GOOD FOR SMALL BUSINESSES

The purpose of the RRR cut is to support farmers, rural and agricultural development and small businesses, the PBOC said.

"Liquidity for Chinese banks is plentiful given their excessive reserves. Reserves of cash over the required amounts are roughly at 3 trillion yuan (490 billion U.S. dollars)," said Yao Yudong, director for the PBOC's finance research institute.

Cutting the RRR and the benchmark interest rates will make monetary policy adjustment more targeted and effective in supporting the real economy, according to Yao.

Despite the drumroll of RRR and rate cuts, borrowing costs for small enterprises remain stubbornly high as risk-averse banks remain reluctant to lend them money.

The Chinese government is encouraging mass entrepreneurship and innovation, most of which will inevitably come from smaller businesses, believing they can inject more vitality to a sputtering economy that has be spoiled by state-led investment for years.

MANNA FROM HEAVEN FOR THE STOCK MARKET

The latest easing may forestall further sell-off of the Chinese stock market next week, which teeters on the brink of systemic financial woes.

The stock market has been through a nightmarish two weeks following moves to cool debt-fuelled rallies and investors' concerns about bubbles.

The benchmark Shanghai Composite Index has slumped 18.8 percent from a peak of 5,178.19 points on June 12. A total of 12.1 trillion yuan in market capitalization on the Shanghai and Shenzhen bourses was wiped out.

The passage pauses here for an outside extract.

Calculated properties

[WC] orthorhombic magnesium germanium nitride, C at the N position (site 2 of 2), dopant: C, 12.5%: net magnetic moment of the simulation cell (spin only) = 1 Bohr magnetons, maximum atom-resolved spin moment = 0.396 Bohr magnetons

First-principles data

Hg3Se2F2 [I2_13] was studied in r²SCAN+SOC, where its spin-orbit-induced spin splitting in the valence band equals 21 meV, its linear-in-k valence-band spin-splitting parameter equals 0.15 eV Å and its conduction-band spin splitting Δc equals 0.00 meV.

Co2TiGa [Fm-3m] was studied in r2SCAN meta-GGA, where its formation energy per atom equals -0.51 eV/atom. When it is measured, the formation enthalpy is -216.8 kJ/mol (powder, 298 K, high-temperature direct synthesis calorimetry).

Pessimism shrouded the market before the cuts. Most analysts consider a decline of 20 percent from the recent peak means the advent of a bear market.

The stock market has staged an impressive rebound since the second half of last year, a phenomenon generally considered an opportunity for big state-owned enterprises to pay off debts and small businesses to access much needed capital support. However, worries have grown increasingly acute on consensus that soaring stock prices pushed up by a frenzy of speculation are unsustainable.